I was referring to the errors associated with floating point arithmetic. In general, a + b - b = a does not hold for a floating point representation of real numbers. Therefore, error can grow with the millions of incremental updates performed in a search. Here's a quick demo:

Code: Select all

#include <iostream>
#include <iomanip>
#include <random>

constexpr size_t branching_factor = 2;

template<typename Distribution, typename Generator>
void demo(float& x, Distribution& dist, Generator& gen, size_t depth=25) {
  if (depth == 0) { return; }
  for (size_t i(0); i < branching_factor; ++i){
    const float val = dist(gen);
    x += val;
    demo(x, dist, gen, depth-1);
    x -= val;
  }
}

int main(){
  float x{2.0};
  auto gen = std::mt19937(std::random_device()());
  auto dist = std::normal_distribution<float>(0.0, 1.0);
  std::cout << std::setprecision(10) << x << std::endl;
  demo(x, dist, gen);
  std::cout << x << std::endl;
}
As the errors aren't correlated in this example, the error isn't too extreme, but still undesirable in the context of a chess engine. However, as your HCE training experiment performed reasonably, this is unlikely the source of your issues.

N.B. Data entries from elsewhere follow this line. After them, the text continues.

DFT results

| crystal | space group | system | functional | remark | calculated band gap [eV] | lab value |
|---|---|---|---|---|---|---|
| rhombohedral ScBiO3 | R3c | - | HSE06 | - | 4.2 | - |
| NaCl-type BaS | - | - | HSE06@PBE | - | 3.1 | band gap = 3.81 eV (NaCl type, single crystal, 2 K, indirect, X conduction band to Γ valence band) |
| orthorhombic GeSi2N4 | Imma | - | GFN1-xTB (tight binding) | - | 1.3 | - |
| B20 CoSi | - | (001)-plane biaxial strain: -3%, cell clamped out of plane | PBEsol0 | doubtful: the step to a band edge, which was taken from another method's bands, may not hold here | 0.9 | - |
| Li3PS4 | I-42m | -2% uniaxial strain along [110] | RPBE+D3 | - | 2.9 | - |
| tetragonal In6AlN7 | I-4m2 | - | r2SCAN+D3(BJ) | - | 0.3 | - |
| Ba2ScGaO4F2 | I4/mmm | +1% biaxial strain in the (110) plane | LDA | - | 3.4 | - |
| orthorhombic Ag2Se | P212121 | - | revTPSS | - | 0.0 | band gap = 0.07 eV (approximate) |
| orthorhombic CsPbBr3 | Pnma | +1.2% (001) biaxial strain | PBE0 | - | 4.4 | - |
| orthorhombic CuGe2N3 | Cmc21 | (001)-plane biaxial strain: -2.4%, cell clamped out of plane | revPBE+D3(BJ) | - | 0.0 | - |
| orthorhombic RbNaLi2Cl6 | Pmm2 | pressurized to 1.5 GPa | PBE+D3 | doubtful: it relaxed to a cell whose proportions differ from the given one's by over 8% | 0.0 | - |
| monoclinic AuIn3Sn4 | C2/m | - | PBE | - | 0.0 | - |
| trigonal GeSi5 | P3m1 | pressurized to 1 GPa | PBE | - | 0.5 | - |
| Ga4Te3Se | P3m1 | - | PBE0@PBE | - | 1.4 | - |
| SiBr3 | C2/m | - | HSE06 | - | 5.1 | - |
| trigonal MgZn2Te3 | P3m1 | - | PBE0 | - | 2.8 | - |
| t-HfO2 | - | - | GW (G0W0 from LDA) | - | 6.5 | HfO2 (phase not stated): band gap = 5.8 eV (approximate value) |
| orthorhombic Ag2AuSn | Pmm2 | in the Ag2CuSn lattice | RPBE | - | 0.0 | - |
| rhombohedral In6GaN7 | R3m | - | PBEsol | - | 0.0 | - |
| orthorhombic CsRbPdBr5F | Imm2 | - | HSE06@PBE | - | 1.6 | - |
| tetragonal Sn2ZrTiO6 | P4mm | - | RPBE | - | 1.6 | - |
| tetragonal Ba2PbHfO6 | P4/mmm | - | HSE06 | - | 2.9 | - |
| orthorhombic RbNb2O5 | Cmmm | (001)-plane biaxial strain: -2.25%, cell clamped out of plane | PBEsol | - | 0.0 | - |
| monoclinic Nb3W3C5 | Cm | +0.8% [100] uniaxial strain | PW91 | - | 0.0 | - |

First-principles data

DFT-LDA gives trigonal In2SrH2 in P-3m1 an elastic stiffness constant C33 of 51.55 GPa, an elastic stiffness constant C44 of 33.37 GPa, a Hill-averaged Poisson ratio of 0.210, a polycrystalline longitudinal elastic wave velocity vl of 3.854 km/s, a speed of sound (shear waves, polycrystal) of 2.334 km/s and a Debye temperature ΘD from the average sound velocity of 293.6 K.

I'd recommend checking your labels to insure they're reasonable. Even if training on tactical positions, the evaluations should be mostly reasonable.
Mine incrementally updates when moving forward in the tree, but I pass the accumulator up from the prior ply each time (so no need to down date). My guess is that only updating in one direction, coupled with the “forced” accumulator rebuilds on complex moves, won’t generate much in the way of errors. But mine integerifies the base weights anyway.